Gambling affordability checks: Gamban co-founder supports call for horseracing exemption
Matt Zarb-Cousin says he agrees that horseracing betting should be treated differently.
UK.- The UK horseracing sector has found a perhaps unlikely supporter for its stance against the imposition of affordability checks on betting. Matt Zarb-Cousin, the director of Clean Up Gambling and co-founder of the gambling block tool Gamban, has argued that betting on horses should be exempt from the measure, which is intended to prevent excessive gambling.
Zarb-Cousin said he agreed that horse racing was less risky than verticals like online slots and suggested that the sector should be treated differently and also aim to distance itself from other forms of online gambling. He said horse racing “needs to get as far away as possible from online casino” which he said is “bringing the industry down”.
He told the Barstewards Enquiry podcast: “My argument, and it has been a consistent argument, to those involved in advocating on behalf of racing is, the fact racing has not been able to extricate itself from online casino has meant it’s been caught up in these kinds of regulations.”
He added: “If racing was to delineate from the current online casino and slots operations, if it was a separate licence or a separate platform, we wouldn’t be having a situation where racing could be subject to affordability checks.

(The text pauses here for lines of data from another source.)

CrCuGeS4 [C2/m], neutral S on the Ge site (S_Ge), supercell of 28 atoms
functional: DFT (PBEsol)
remark: doubtful: it relaxed to a cell whose proportions differ from the given one's by over 8%
cell spin magnetic moment: 0.000 Bohr magnetons
maximum site-projected spin moment: 2.392 Bohr magnetons

CsAuI4O12 [C2], N substituting for O (site 3 of 6), 8.33% N
functional: DFT (r2SCAN)
cell spin magnetic moment: 1 Bohr magnetons
maximum site-projected spin moment: 0.722 Bohr magnetons

CsB3H3 [Fm-3m], neutral interstitial Cs (Cs_i), supercell of 28 atoms
functional: MGGAC
remark: doubtful: the moment doesn't fit the electron count, so bands are partly filled on this k-mesh
cell spin magnetic moment: 0.560 Bohr magnetons
maximum site-projected spin moment: 0.030 Bohr magnetons

VCu3S3Se [R3m], S-site Br (Br_S), 1 of 12 replaced
functional: r2SCAN+rVV10
cell spin magnetic moment: 1 Bohr magnetons
maximum site-projected spin moment: 0.991 Bohr magnetons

It would be a completely different risk profile in terms of the products.”
The British Gambling Commission introduced a pilot of financial risk checks for online gambling in August, with deeper checks for players who deposit more than £500 in a month. From February, checks will be introduced for those who deposit £150 or more. However, the horseracing sector has argued that many who bet on horses place larger bets are are likely to be put off by the checks, seeing them as intrusive.
Racing Post has warned that the measures risk exasperating the financial crisis in the horseracing sector, which has already been affected by an online decline in online betting turnover. The Jockey Club fears that financial risk checks could cost the horseracing industry more than £250m over the next five years.

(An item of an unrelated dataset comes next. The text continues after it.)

{"formula": "2D heterostructure GaGeTe/MoSi₂N₄", "xc": "r2SCAN+rVV10 with HSE06 band edges", "conduction band offset (GaGeTe relative to MoSi₂N₄) [eV]": -0.177}
{"formula": "2D heterostructure MoS₂/WSi₂N₄", "xc": "r2SCAN+rVV10 with HSE06 band edges", "conduction band offset (MoS₂ relative to WSi₂N₄) [eV]": -1.183}
{"formula": "2D heterostructure WSi₂N₄/WSeS", "xc": "r2SCAN+rVV10 with HSE06 band edges", "conduction band offset (WSi₂N₄ relative to WSeS) [eV]": 1.042}
{"formula": "2D heterostructure PtSeS/MoTeSe", "xc": "r2SCAN+rVV10 with HSE06 band edges", "conduction band offset (PtSeS relative to MoTeSe) [eV]": -0.367}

Zarb-Cousin criticised the Gambling Commission’s approach to affordability checks. He said: “It’s not prescriptive enough and that’s a big problem because what ends up happening is you get this very sporadic implementation of this idea of affordability checks where one operator will ask for a certain amount of information while another operator will ask for different information, a different loss threshold.”
He added: “I don’t like the way the industry conducts them and this is why we’ve campaigned for a much more prescriptive set of rules that would govern how operators have to carry these out and the circumstances and situations in which they are expected to do so. We’ve seen very, very intrusive checks that have not been effective and, from my perspective, the problem is in the way the Gambling Commission regulates.”